Scan the entries that follow and work out how many lines contain "stress". Give the number and nothing else.

———

Calculated properties

MgZn3Si2S8 in R-3m
functional: PET-OMat-S (machine-learned potential)
B0: 79 GPa

Nb3Pd in Cmmm
functional: HSE06 hybrid DFT
remark: doubtful
mean density of states in a window of roughly ±0.2 eV centred on EF: 0.661 states/eV per atom

monoclinic ZnN6 in C2, uniaxial strain ∥ [100]: +3%, transverse dimensions constant
functional: HSE06 hybrid DFT
computed band gap: 5.00 eV

orthorhombic PdPtMg2 in Cmmm
functional: PET-MAD-S 1.6 (machine-learned potential)
B0: 102 GPa

tetragonal SnLa2Se in P4/mmm
functional: r2SCAN meta-GGA
density ρ: 6.093 g/cm3
mean distance to the closest neighbouring atom: 3.183 Å
lattice parameter a: 4.512 Å
unit cell dimension c: 6.367 Å
Sn-site bond length averaged over the 6 nearest neighbours: 3.188 Å

hexagonal Zr2N2Se in P63/mmc, under biaxial strain of +1% in the (0001) plane
functional: HSE06 hybrid DFT
computed Eg (direct): 2.406 eV
E(ε) − E(0): 3.107 meV/atom
mean biaxial stress (tension positive): 3.233 GPa

orthorhombic Ir2SrB2 in Fddd
functional: DFT-LDA
mean density of states in a window of roughly ±0.2 eV centred on EF: 0.173 states/eV per atom

tetragonal InAuTe2 in I-42m
functional: DFT (PBEsol)
heat of formation: -0.17 eV/atom

trigonal K2CsF3 in P-3m1
functional: WC
computed Eg (direct): 5.813 eV

monoclinic Pt3Ir6ZrHf2 in C2/m, under biaxial strain of -0.75% in the (001) plane
functional: r2SCAN meta-GGA
lattice parameter a: 9.573 Å
b lattice parameter: 5.597 Å
unit cell dimension c: 6.891 Å
density ρ: 19.67 g/cm3
mean distance to the closest neighbouring atom: 2.770 Å
shortest Zr–neighbor distance in the first coordination shell: 2.772 Å

rhombohedral MgCsH3 in R-3m
functional: r2SCAN meta-GGA
lattice parameter a: 6.232 Å
unit cell dimension c: 22.25 Å
density ρ: 3.199 g/cm3
mean distance to the closest neighbouring atom: 2.229 Å
Cs–neighbour distance averaged over the 12 closest atoms: 3.168 Å
lab value: a = 6.252, c = 22.382 Å (X-ray and neutron powder diffraction at ambient conditions)

monoclinic PtCoSe4 in P2/m, +3% axial strain in the [010] direction
functional: sX-LDA
mean density of states in a window of roughly ±0.2 eV centred on EF: 0.255 states/eV per atom

orthorhombic ZnCuPt2 in Pmmm
functional: HSE06 hybrid DFT
average volume per atom: 13.9 Å3/atom

Li2ZnBr2Cl2 in Cmm2
functional: vdW-DF-cx
average volume per atom: 25.3 Å3/atom

TiMoS3Se in P3m1, +1.5% uniaxial strain along [11-20]
functional: r2SCAN+D3(BJ)
remark: without LO-TO splitting
highest-frequency Γ mode without LO–TO splitting: 424 cm-1

monoclinic InCu2 in C2/c
functional: DFT (PBEsol)
average volume per atom: 14.5 Å3/atom

Ta3AlC2 in P63/mmc
functional: r2SCAN meta-GGA
lowest zone-centre optic mode frequency (negative when imaginary): 50.19 cm-1

rhombohedral Al3In2As5 in R-3m
functional: MACE-MPA-0 (machine-learned potential)
average volume per atom: 20.4 Å3/atom

cubic CuPd2Zn in Fm-3m
functional: DFT (PBEsol)
computed band gap: 0.00 eV

hexagonal Zn2CuGe in P63/mmc, constrained to the IrZn2Ge lattice
functional: r2SCAN+rVV10
computed band gap: 0.00 eV

cubic Si4C3Ge in P-43m, under biaxial strain of -1.5% in the (001) plane
functional: MS-PBEl
average volume per atom: 12.5 Å3/atom

cubic MnSnBa2O6 in Fm-3m
functional: DFT (PBEsol)
remark: not the ground state
total magnetic moment per atom: 0.30 Bohr magnetons per atom

orthorhombic Al2BiLaO6 in Imm2
functional: r2SCAN meta-GGA
remark: without LO-TO splitting
highest-frequency Γ mode without LO–TO splitting: 763 cm-1

tetragonal AlCuRu2 in P4/mmm
functional: LAK
average volume per atom: 13.3 Å3/atom

trigonal Mo2TiSi2C5 in P3m1
functional: r2SCAN meta-GGA
remark: without LO-TO splitting
highest-frequency Γ mode without LO–TO splitting: 796 cm-1

tetragonal MoW2Ta2 in I4mm, +2% axial strain in the [100] direction
functional: HSE06 hybrid DFT
mean density of states in a window of roughly ±0.2 eV centred on EF: 0.456 states/eV per atom
E(ε) − E(0): 7.139 meV/atom
applied uniaxial stress (σ > 0 for tension): 6.312 GPa

orthorhombic Cd4SSe2Te in Amm2
functional: PET-OMat-S+D3(BJ) (machine-learned potential)
average volume per atom: 29.2 Å3/atom

monoclinic Nb6C2ON3 in Cm, under biaxial strain of +2.4% in the (001) plane
functional: HSE06 hybrid DFT
computed band gap: 0.00 eV

trigonal Na6OTe2 in P-3m1
functional: r2SCAN+D3(BJ)-ATM
remark: doubtful
directional harmonic mean hole mass ⟨1/mh*⟩⁻¹: 1.048 m_e

cubic Hg4SeS3 in P-43m
functional: Stillinger-Weber (force field)
alloy formation enthalpy from the F-43m parent compounds HgSe and HgS: 2.907 meV/atom

trigonal PbFe2Ca3O9 in P-3m1, constrained to the Ba3Fe2PbO9 lattice
functional: HSE12s
mean density of states in a window of roughly ±0.4 eV centred on EF: 0.073 states/eV per atom
spin polarization around the Fermi energy: 96.18 %
maximum spin magnetic moment on a single atom: 3.942 μB

tetragonal zinc indium selenide (ZnIn2Se4) in P-42m
functional: r2SCAN meta-GGA
lattice parameter a: 5.800 Å
unit cell dimension c: 5.703 Å
density ρ: 5.287 g/cm3
mean distance to the closest neighbouring atom: 2.513 Å
lab value: ZnIn2Se4 (defect chalcopyrite, I-4): density 5.36 g/cm³ (298 K)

cubic Sc3LuN (Pm-3m), with the lattice vectors of Sc3InN by GGA-PBEsol => calculated band gap 0.00 eV
monoclinic Hf4AuCu (C2/m), (001)-plane biaxial strain: -1% by GGA-PBE => cell volume per atom 19.5 Å3/atom
PtSi (Pm-3m) by SCAN => DOS within ~0.2 eV of E_F 0.295 states/eV per atom, ⟨v_F⟩ 10.55 10⁵ m/s
Bi6Te5Se (P3m1), -1% uniaxial strain along [1-100] by GFN1-xTB (tight binding) => cell volume per atom 30.0 Å3/atom
willemite-II Si3N4 (I-43d), at 6 GPa by GGA-PBEsol (remark: without LO-TO splitting) => highest-frequency Γ mode without LO–TO splitting 948 cm-1; vs experiment: Si3N4 (beta, P63/m) at ambient pressure: highest zone-centre phonon 1045 cm⁻¹ (ceramic, 300 K, micro-Raman)
trigonal Al3NP2 (P3m1), (0001)-plane biaxial strain: +1.5% by GGA-PBE => strain energy 4.581 meV per atom, ⟨σ_∥⟩ (tension positive) 2.814 GPa
cubic perovskite BaZrO3, uniaxial [111] strain of +1% by PET-OMat-S (machine-learned potential) => strain energy 1.033 meV per atom, uniaxial stress σ (positive in tension) 2.144 GPa
rhombohedral BaAl2ZrO6 (R32) by MACE-MPA-0 (machine-learned potential) => cell volume per atom 11.2 Å3/atom
rhombohedral FePd (R-3m) by MEAM (force field) => cell volume per atom 13.7 Å3/atom
Sn2GeSiO8 (Cmmm), +3% biaxial strain in the (001) plane by GGA-PBE => a 6.619 Å, length of lattice vector b 6.765 Å, lattice constant c 5.964 Å, mass density 5.797 g cm⁻³, mean nearest-neighbour (NN) spacing 1.909 Å, minimum distance from Sn to its nearest neighbors 2.042 Å
AsTaSe4, ultrathin sheet by r2SCAN meta-GGA => calculated band gap 0.23 eV
orthorhombic InGa2As3 (Imm2), under 0.5 GPa pressure by GGA-PBEsol (remark: doubtful: the gap is so narrow that the bands may be crossed or inverted) => calculated smallest direct gap 0.077 eV
monoclinic Bi6Se2Te7 (C2/m) by HSE06 hybrid DFT => calculated band gap 0.89 eV
ZnAl2ZrN4 (Pm), at 9 GPa by MACE-MPA-0 (machine-learned potential) => cell volume per atom 11.7 Å3/atom
Ni3Cu2SnO8 (P63mc) by PBE+U => cell volume per atom 10.9 Å3/atom
trigonal AlAgCu2 (P-3m1) by DFT-LDA => cell volume per atom 13.2 Å3/atom
monoclinic YSc2InN4 (P2/m), uniaxial [001] strain of -0.5% by GGA-PBE => hole effective mass (harmonic mean over directions) 0.401 mₑ, strain energy 0.323 meV per atom, uniaxial stress σ (positive in tension) -1.489 GPa
rhombohedral LaBiO3 (R3c) by SevenNet-l3i5+D3(BJ) (machine-learned potential) => cell volume per atom 16.9 Å3/atom
rhombohedral InSbSe3 (R3m) by PET-OMAD-S+D3(BJ) (machine-learned potential) => cell volume per atom 24.1 Å3/atom
monoclinic Ga5AlN6 (Cm) by GFN1-xTB (tight binding) => wavenumber of the lowest-lying optical phonon at the Brillouin zone centre (negative if imaginary) 96.41 cm-1
monoclinic Ti3SiO8 (P2/m) by GGA-PBEsol => m_e* 0.94 mₑ
rhombohedral VCr2AlO6 (R3) by SevenNet-0+D3(BJ) (machine-learned potential) (remark: not the ground state) => wavenumber of the lowest-lying optical phonon at the Brillouin zone centre (negative if imaginary) 188.6 cm-1
cubic HfSiO4 (F-43m) by SevenNet-l3i5 (machine-learned potential) => wavenumber of the lowest-lying optical phonon at the Brillouin zone centre (negative if imaginary) 39.34 cm-1
anatase (TiO2), (001)-plane biaxial strain: -3% by GGA-PBEsol => strain energy 17.52 meV per atom, ⟨σ_∥⟩ (tension positive) -8.049 GPa
SnSi2Ge3 (Imm2) by GGA-PBEsol => largest Sn–ligand distance in the first coordination shell 2.640 Å
HfPtNi2Si4 (Pm) by GGA-PBEsol => ΔE_f -0.56 eV atom⁻¹
orthorhombic Li2CdSnS4 (Pmn21), (010)-plane biaxial strain: +1.5% by GGA-PBE => calculated band gap 1.85 eV; vs experiment: unstrained Li2CdSnS4 (orthorhombic, Pmn21): band gap 3.26 eV
TaNb3N4 (Pmm2), +1.5% biaxial strain in the (001) plane by GGA-PBEsol => wavenumber of the lowest-lying optical phonon at the Brillouin zone centre (negative if imaginary) 172.4 cm-1
orthorhombic In2AlN2As (Imm2), with the lattice vectors of In2GaN2As by GGA-PBEsol => mean nearest-neighbour (NN) spacing 2.085 Å, mean bond length between the Al site and its 2 nearest neighbours 1.902 Å
orthorhombic In2TeS (Fmmm), uniaxial [001] strain of -1.6% by PET-MAD-S 1.6 (machine-learned potential) => cell volume per atom 29.7 Å3/atom
K2NiF4-type Sr2TiO4, under 2 GPa pressure by CHGNet 0.3.0 (machine-learned potential) => cell volume per atom 13.7 Å3/atom; vs experiment: Sr2TiO4 (I4/mmm) at ambient pressure: volume 13.58 Å³/atom (diffraction)
V2Se2Te (R3m) by rev-vdW-DF2 => a 3.601 Å, lattice constant c 28.22 Å, mass density 6.090 g cm⁻³, mean nearest-neighbour (NN) spacing 2.574 Å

———

__Task output__. 4